Quality control of the seismic data is another big challenge. The volume of data makes it impossible for a human to inspect all of the project data.

Managing the volume of files has been in nightmare in the past. I've been impressed with how well the resources plugin combined with the Common Navigator Framework has been able to keep up with our demands.

The Eclipse User Assistance API has been used heavily. We have offices all around the world so we have to provide easy access to good quality help documents. We are using Camtasia to create built in videos. I don't want to get a call from our users in Libya at two in the morning.

We've written a smart job deck editor that has all of the features of the Java editor but it works with our proprietary processing language called kismet. Our seismic processors are a bit like software programmers.
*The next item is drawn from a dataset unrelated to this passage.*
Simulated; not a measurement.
{"formula": "Au4Ga3Sn", "space_group": "Pmm2", "property": "orbital make-up of the electronic states", "method": {"name": "r²SCAN, with Löwdin's projections of the states", "program": "our DFT code", "known_error": "In our tests on 61 crystals, our DFT code and VASP agreed within 0.05 eV on a centre and 1 point on a share nine times in ten, but another choice of orbitals often changes a share by 10 to 60% of itself, and typically moves a centre by 0.1 eV, or by 0.3 for an early metal's d and 0.7 for a metal's p."}, "notes": ["Our DFT code projects the states on free atoms' orbitals, made orthogonal by Löwdin's method, and our own script averages over energy, so counts and shares are approximate.", "A shell's centre is the mean energy of the middle 80% of its filled states, over all its element's atoms, and its marks are the means around their 10% and 90% points. Its count includes its share of the bonds, so a formally empty shell has one too.", "Energies are from the Fermi level, and states are counted down to −12 eV, or −17 for Ga 4s, Ga 4p, Sn 5s and Sn 5p. A shell may have gaps between its marks, so its centre is a mean and needn't be a level. Weight in a distant band can pull a mark far out, and the centre too.", "Densities of states are of both spins, and are converged to about 5%, except beside narrow peaks and in dips. Those at the Fermi level are averaged over about 0.1 eV, so beside a steep edge they take in its tail.", "The rest of the states lies in shells that aren't named, such as most elements' outer s, or in no orbital, as between the atoms. Most metals' empty p shells aren't projected on, so their neighbours' counts and shares take in part of that weight.", "These states are calculated without spin–orbit coupling, which would split Au 5d and Sn 5p."], "caution": "The crystal's structure or ground state is in some doubt; see the notes after the results.", "structure": {"cell": {"a": 3.563, "b": 4.031, "c": 10.577}, "sites": [["Au", "1a", 0, 0, 0], ["Au", "1b", 0, 0.5, 0.1999], ["Au", "1c", 0.5, 0, 0.4852], ["Au", "1d", 0.5, 0.5, 0.6767], ["Ga", "1a", 0, 0, 0.7276], ["Ga", "1b", 0, 0.5, 0.4454], ["Ga", "1c", 0.5, 0, 0.2398], ["Sn", "1d", 0.5, 0.5, 0.9343]], "relaxed_in": "r²SCAN", "starting_structure": "a guess, made by putting other elements into another crystal's structure, and relaxing or resizing it with learned potentials"}, "values": {"filled_shells": {"Au 5d": {"electrons_per_atom": 9.6, "centre_eV": -5.19, "lower_mark_eV": -6.6, "upper_mark_eV": -3.7}, "Ga 4s": {"electrons_per_atom": 1.5, "centre_eV": -5.91, "lower_mark_eV": -9.2, "upper_mark_eV": -1.2}, "Ga 4p": {"electrons_per_atom": 2.0, "centre_eV": -4.1, "lower_mark_eV": -8.3, "upper_mark_eV": -0.7}, "Sn 5s": {"electrons_per_atom": 1.6, "centre_eV": -7.28, "lower_mark_eV": -10.4, "upper_mark_eV": -1.7}, "Sn 5p": {"electrons_per_atom": 2.5, "centre_eV": -4.13, "lower_mark_eV": -8.0, "upper_mark_eV": -0.7}}, "states_at_the_fermi_level_per_eV_per_atom": 0.28, "mean_states_per_eV_per_atom_in_ranges_from_the_fermi_level": {"−1.5 to 0 eV": 0.3, "−0.3 to 0 eV": 0.27, "0 to 0.3 eV": 0.29, "0 to 1.5 eV": 0.36}, "shares_at_the_fermi_level_percent": {"Ga 4p": 42, "Sn 5p": 16, "Au 5d": 13, "Ga 4s": 12, "Sn 5s": 4, "the rest": 14}, "states_at_the_fermi_level_per_eV_per_atom_of_its_element": {"Au 5d": 0.073, "Ga 4s": 0.091, "Ga 4p": 0.31, "Sn 5s": 0.084, "Sn 5p": 0.35}}, "ground_state": {"method": "r²SCAN", "program": "our DFT code", "energy_above_hull_meV_per_atom": 78, "magnetic_order": "none"}, "repeats": [{"of": "the analysis of the shells", "report": ["Our own script projected VASP's r²SCAN states of our DFT code's structure on free atoms' orbitals, made orthogonal by Löwdin's method, so counts and shares are approximate.", "Filled states per atom, of the shells that this analysis covers, with their centre, and in brackets their mean energies around the 10% and the 90% mark: Au 5d, 9.6 electrons at −5.21 eV (−6.64 to −3.70); Ga 4s, 1.5 electrons at −5.88 eV (−9.17 to −1.20); Ga 4p, 2.0 electrons at −4.11 eV (−8.37 to −0.68); Sn 5s, 1.6 electrons at −7.22 eV (−10.41 to −1.66); Sn 5p, 2.5 electrons at −4.13 eV (−8.00 to −0.72).", "Energies are from the Fermi level, and states are counted down to −12 eV, or −17 for Ga 4s, Ga 4p, Sn 5s and Sn 5p. A shell may have gaps between its marks, and a little weight in a distant band can pull either one far out."]}, {"of": "the analysis of the Fermi level", "report": ["Our own script projected VASP's r²SCAN states of our DFT code's structure on free atoms' orbitals, made orthogonal by Löwdin's method, so counts and shares are approximate.", "States at the Fermi level, per eV and per atom of each element: Au 5d 0.070, Ga 4s 0.090, Ga 4p 0.314, Sn 5s 0.085 and Sn 5p 0.348. So the states there are 13% Au 5d, 12% Ga 4s, 42% Ga 4p, 4% Sn 5s, 16% Sn 5p and 13% in other orbitals.", "All the states, of both spins, per eV and atom: 0.278 at the Fermi level. Below it they average 0.272 over 0.3 eV and 0.302 over 1.5 eV, and above it 0.293 and 0.357.", "Within 1.5 eV of the Fermi level, and averaged over about 0.1 eV, that density is highest (0.39) at +0.70 eV. It is lowest (0.26) at −0.30 eV."]}], "notes_on_the_results": {"notes": ["Within 1.5 eV of the Fermi level the density of states, per eV and atom and averaged over about 0.1 eV, is highest (0.39) at +0.70 eV. Within 1.5 eV of the Fermi level it is lowest (0.26) at −0.35 eV.", "The remaining notes are on the crystal's structure and ground state.", "The crystal's relaxation moved far from the starting structure."]}, "run_times": {"this_property": ["Our DFT code, r²SCAN single point with density of states (8 atoms, 360 k-points, 2,016-point k-mesh for the density of states): 33 s on 16 vCPUs (AMD EPYC)."]}}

They write job decks that tell our seismic processing system how to manipulate the seismic data.

Our clients send data in a bewildering array of data formats. Using our standard database editor has reduced the confusion experienced by our users. As new formats appear we create a new translator and plug it into the IPE. All of our plotting plugins can then take advantage of the new data.
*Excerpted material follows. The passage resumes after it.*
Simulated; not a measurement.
{"formula": "BeS", "space_group": "R3m", "property": "Pockels effect", "method": {"name": "r²SCAN perturbation theory for χ⁽²⁾, the Raman tensors, the Born charges and the vibrations at Γ, in a clamped cell at 0 K and at low optical frequency", "program": "The DFT code, with our own scripts for combining those by Veithen, Gonze and Ghosez's formula", "known_error": "In our tests on ten bulk crystals with gaps over 1.5 eV in r²SCAN, a main entry was typically 16% from the measured one and 0.6 to 1.3 times it, but three or four times off against films of AlN and GaN, and other entries were rougher."}, "notes": ["r is in Voigt's notation, with x along a and z along c. Symmetry gives the entries that aren't listed, and all change sign in the inverted crystal.", "Each largest value is over all polarisations of the light and directions of the field. The field's sense, which isn't given, is the one that makes r positive, and its parts' signs follow that.", "A field E changes the refractive index n by −n³rE/2.", "The remaining notes are on the crystal's structure and ground state.", "The gap in r²SCAN is typically 20 to 30% too narrow, by our tests."], "structure": {"cell": {"a": 3.442, "c": 168.762}, "sites": [["Be", "3a", 0, 0, 0], ["Be", "3a", 0, 0, 0.0334], ["Be", "3a", 0, 0, 0.0668], ["Be", "3a", 0, 0, 0.1168], ["Be", "3a", 0, 0, 0.1668], ["Be", "3a", 0, 0, 0.2167], ["Be", "3a", 0, 0, 0.2667], ["Be", "3a", 0, 0, 0.3167], ["Be", "3a", 0, 0, 0.3834], ["Be", "3a", 0, 0, 0.4335], ["Be", "3a", 0, 0, 0.4834], ["Be", "3a", 0, 0, 0.5334], ["Be", "3a", 0, 0, 0.5834], ["Be", "3a", 0, 0, 0.6334], ["Be", "3a", 0, 0, 0.6834], ["Be", "3a", 0, 0, 0.7501], ["Be", "3a", 0, 0, 0.8001], ["Be", "3a", 0, 0, 0.8501], ["Be", "3a", 0, 0, 0.9001], ["Be", "3a", 0, 0, 0.95], ["S", "3a", 0, 0, 0.0125], ["S", "3a", 0, 0, 0.0459], ["S", "3a", 0, 0, 0.0793], ["S", "3a", 0, 0, 0.1293], ["S", "3a", 0, 0, 0.1793], ["S", "3a", 0, 0, 0.2292], ["S", "3a", 0, 0, 0.2792], ["S", "3a", 0, 0, 0.3292], ["S", "3a", 0, 0, 0.396], ["S", "3a", 0, 0, 0.446], ["S", "3a", 0, 0, 0.4959], ["S", "3a", 0, 0, 0.5459], ["S", "3a", 0, 0, 0.5959], ["S", "3a", 0, 0, 0.6458], ["S", "3a", 0, 0, 0.6959], ["S", "3a", 0, 0, 0.7626], ["S", "3a", 0, 0, 0.8126], ["S", "3a", 0, 0, 0.8626], ["S", "3a", 0, 0, 0.9125], ["S", "3a", 0, 0, 0.9625]], "relaxed_in": "r²SCAN", "starting_structure": "a guess, made by putting other elements into another crystal's structure, and relaxing or resizing it with learned potentials"}, "values": {"largest_r_pm_per_V": 0.32, "largest_n3r_pm_per_V": 3.53, "largest_n3r_over_the_permittivity_along_the_field_pm_per_V": 0.5, "of_the_largest_r": {"light_polarised": "along c", "field": "along c", "electrons_part_pm_per_V": -0.52, "ions_part_pm_per_V": 0.84, "clamped_permittivity_along_the_field": 7.09, "vibrations_that_give_most": [{"frequency_cm-1": 563, "part_pm_per_V": 0.84, "kinetic_energy": "78% on Be and 22% on S"}]}, "r_pm_per_V": {"r33": 0.32, "r22": 0.17, "r13": -0.16, "r51": -0.15}, "electrons_parts_pm_per_V": {"r33": -0.52, "r22": -0.28, "r13": 0.24, "r51": 0.24}, "ions_parts_pm_per_V": {"r33": 0.84, "r22": 0.46, "r13": -0.4, "r51": -0.4}, "refractive_indices_for_light_polarised": {"across c": 2.225, "along c": 2.225}}, "ground_state": {"method": "r²SCAN", "program": "dft", "energy_above_hull_meV_per_atom": 0, "magnetic_order": "none"}, "notes_on_the_results": {"notes": ["The electrons' response keeps r²SCAN's own gap, which is about 3.9 eV on its k-mesh, though a mesh can miss the band edges. The cell is clamped, as above its acoustic resonances, so the part that a piezoelectric strain adds is left out.", "The product n³r is largest for about the same light and field as r.", "The ratio of n³r to the clamped permittivity along the field is largest for about the same light and field as r."]}, "run_times": {"this_property": ["r²SCAN DFPT Raman tensors and χ⁽²⁾ with their ground state (40 atoms, 25 k-points, 200-point k-mesh for the density and further k-points of its own for the field's response): 8.0 min on 16 vCPUs (AMD EPYC).", "r²SCAN DFPT Γ-point phonons, permittivity and Born charges with their ground state (40 atoms, 49 k-points, further k-points of its own for the field's response): 3.5 min on 16 vCPUs (AMD EPYC).", "Together these used 3.1 vCPU-hours."]}}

Kismet jobs can report errors and warning. We have our own kismet builder/nature. We get the best of the Eclipse IDE for our users who have no programming experience. Editor user assistance, hover help, and other great built in features makes it the editor of choice.
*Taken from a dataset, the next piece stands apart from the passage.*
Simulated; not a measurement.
{"material": "amorphous Ge₄₃Se₃₆Te₂₁", "family": "infrared chalcogenide glasses", "design": {"base": "Ge", "second": "Se", "second_percent": 36, "third": "Te", "third_percent": 21, "fourth": null, "fourth_percent": 0}, "nominal_atomic_percent": {"Ge": 43.0, "Se": 36.0, "Te": 21.0}, "method": "A learned potential (a NEP) cooled 6 melts of about 100 atoms (starting temperature 1200 K) at 0.7 K/ps, under 0.3 GPa, and another, PET-MAD, annealed them. r²SCAN+rVV10 then relaxed each glass's atoms and volume at 0 K. The melts were cooled under a load, which was chosen to bring six trial glasses near their measured densities. So fast a quench leaves more disorder than a real glass has, and the composition may really crystallise or unmix. VASP then calculated the cells in r²SCAN+rVV10 at one k-point, without spin. A cell counts as relaxed if no force is over 0.15 eV/Å. A learned potential proposes how the ions follow a strain or a field, and directions in which it slides are pinned. That can leave one cell's modulus a fifth too high. The moduli are Voigt's averages, an upper bound. Neighbours are counted within 0.4 Å of the sum of their covalent radii but not across four-membered rings, and their means are over the atoms. The mean bond length averages each kind of bond's median. The formation energy is from the elements' crystals and molecules, whose runs had their own cutoff and k-meshes, with no correction. The electrons' responses are plain r²SCAN's. The spectrum is of independent electrons on a finer mesh, with the empty bands raised by HSE06's shift. Tauc's line is fitted where α is 100,000 to 400,000 per cm. The index is at 1550 nm, from that spectrum alone. The index leaves out the defects' absorption, below the Tauc gap or under 0.25 eV in r²SCAN. A nearly gapless cell's index can be a fifth from the others'.", "check_against_measurements": {"summary": "Against measurements on chalcogenide films and glasses, this method's mean error, and its root-mean-square error in a change, were: density 3% low and 4% (32 cases, and 1 with no value); Young's modulus 14% low and 20% (32 cases); index 7% high and 11% (18 cases); dielectric constant κ 4% high and 24% (8 cases, and 2 with no value); Tauc gap 22% low and 29% (27 cases). Over amorphous materials of all sorts, they were 1% high and 2% for 50 bond lengths, and 1% high and 13% for 53 coordination numbers. Between like materials the Tauc gap did no better than predicting no change. There were too few cases to judge dielectric constant κ. No formation energy or thermal conductivity was compared.", "properties": {"density": {"bar": "met", "least_change_taken_as_resolved": "10%"}, "Young's modulus": {"bar": "missed, with an error in a change of 20%, against a bar of 13% and 44% for predicting no change", "least_change_taken_as_resolved": "22%"}, "refractive index": {"bar": "missed, with an error in a change of 11%, against a bar of 3.5% and 22% for predicting no change", "least_change_taken_as_resolved": "13%"}, "mean bond length": {"bar": "missed, with an error in a change of 2.7% among films, against a bar of 2% and 22% for predicting no change", "least_change_taken_as_resolved": "4%"}, "mean coordination number": {"bar": "missed, with an error in a change of 13% (15% among films), against a bar of 10% and 69% for predicting no change", "least_change_taken_as_resolved": "17%"}}, "failed": {"Tauc gap, between like materials": "an error in a change of 29%, against a bar of 9% and 24% for predicting no change"}}, "remarks": ["Tauc's line is fitted to the cells' mean r²SCAN spectrum of independent electrons, raised by that much, where α is 100,000 to 400,000 cm⁻¹."], "density_g_per_cm3": {"mean": 4.925, "standard_error": 0.04, "cells": 6}, "youngs_modulus_gpa": {"mean": 23.733, "standard_error": 0.908, "cells": 6}, "refractive_index": {"mean": 3.615, "standard_error": 0.137, "cells": 4}, "static_dielectric_constant": {"mean": 19.72, "standard_error": 1.722, "cells": 4}, "tauc_gap_ev": {"mean": 0.831, "standard_error": 0.117, "cells": 4}, "mean_coordination": {"mean": 2.81, "standard_error": 0.011, "cells": 6}, "mean_bond_length_angstrom": {"mean": 2.529, "standard_error": 0.009, "cells": 6}, "formation_energy_ev_per_atom": {"mean": -0.084, "standard_error": 0.002, "cells": 6}, "reuss_lower_bound_on_youngs_modulus_gpa": 21.387, "neighbours": {"Ge": {"Ge": {"number": 0.481, "median_distance_angstrom": 2.538}, "Se": {"number": 1.888, "median_distance_angstrom": 2.434}, "Te": {"number": 1.12, "median_distance_angstrom": 2.684}}, "Se": {"Ge": {"number": 2.255, "median_distance_angstrom": 2.434}}, "Te": {"Ge": {"number": 2.294, "median_distance_angstrom": 2.684}, "Te": {"number": 0.079, "median_distance_angstrom": 2.771}}}, "spectrum": {"note": "Near and below the gap it includes the defect states that so fast a quench leaves.", "photon_energy_ev": [0.3, 0.8, 1.3, 1.8, 2.3, 2.8, 3.3, 3.8], "epsilon_2": [0.0, 0.39, 3.22, 5.835, 8.064, 10.352, 11.547, 12.29]}, "notes_on_the_results": {"remarks": ["HSE06's highest filled and lowest empty levels at Γ, which may be a defect's, lie 1.20, 1.07, 0.89, 0.80 eV apart in the cells. It puts the six levels on each side of the gap 0.37 eV further apart, on average, than r²SCAN does.", "The cells' own indices are 3.229, 3.618, 3.672, 3.906, and those cells' mean density is 4.944 g/cm³."]}, "run_times": ["melt and quench on a learned NEP in LAMMPS, and an anneal on PET-MAD-S 1.6, 6 runs (100 atoms): 867 to 909 s each on 4 vCPUs (AMD EPYC).", "r²SCAN+rVV10 relaxation in VASP, 6 runs (100 atoms): 350 to 909 s each on 16 vCPUs (AMD EPYC, Intel Xeon).", "r²SCAN response to a field in VASP, 4 runs (100 atoms): 2,441 to 3,490 s each on 16 vCPUs (AMD EPYC).", "r²SCAN+rVV10 force constants in VASP, 4 runs (100 atoms): 397 to 622 s each on 16 vCPUs (AMD EPYC, Intel Xeon).", "r²SCAN+rVV10 elastic constants in VASP, 6 runs (100 atoms): 704 to 1,250 s each on 16 vCPUs (AMD EPYC, Intel Xeon).", "HSE06 levels in VASP, 4 runs (100 atoms): 174 to 242 s each on 16 vCPUs (AMD EPYC, Intel Xeon).", "r²SCAN optical spectrum in VASP, 4 runs (100 atoms): 575 to 858 s each on 16 vCPUs (AMD EPYC)."]}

We used iBatis to access our PostgreSQL job tracker server. It's an unorthodox use of iBatis (the IPE is not web based) but it makes for a fast development cycle and easy maintenance. Our users can monitor a job on any cluster computer from the comfort of their desk.

For those times when our client sends us data in a mystery format with no file extension. We can load any binary file into our binary editor. We even have an ascii table view to help with conversions from hex to octal to decimal to ascii. I wonder if we'll need a slider ruler view?

Another sore point I have with the available image libraries. The seismic industry image standard is TIFF on steroids. We can't load a typical TIFF image into an SWT Image object because it will use over 2 gigabytes of memory. We're still working out performance kinks on this one. I'll be looking at Batik and libTiff in 2008. The SWT TIFF support wasn't designed with us in mind.

Our front end to the Portable Batch System (PBS) developed by NASA back in the early 1990s.

We use PBS to manage our computer clusters. Users can submit hundreds or thousands of processing jobs with a simple click of a button. It's grid computing on steroids.

The processing requirements vary depending on the state of the seismic data. We still have to manually configure our computers for peek performance. That is why we have so many different processing queues. I know it sounds like we're in the age of ENIAC but we still haven't found computer hardware that is flexible enough to handle all our high performance processing needs. Heck, we're looking at moving our processing system onto GeForce graphics cards to squeeze out every last FLOP.

Job, jobs and more jobs. Managing thousands of jobs that could run for weeks is getting easier. Using an Eclipse view to filter and sort jobs has made life a little less stressful for our users. More advanced tools are in the works for 2008 and 2009 as we try to figure out better ways for our cluster computers to manage themselves.

Bless the wiki. We use it more and more to keep our internal users informed. The Eclipse platform allows us to search our internal doc, our wiki, and our Eclipse based info center with the click of one button. It's great.

We are pushing the Eclipse RCP to extremes that I know were never envisioned by the Eclipse team back in the 2001. Although we've found a few performance weaknesses we've never regretted our decision to adopt Eclipse RCP.

1 comment:

Chris Aniszczyk (zx) said...

Cool stuff!

I believe you're speaking at EclipseCon, is that correct?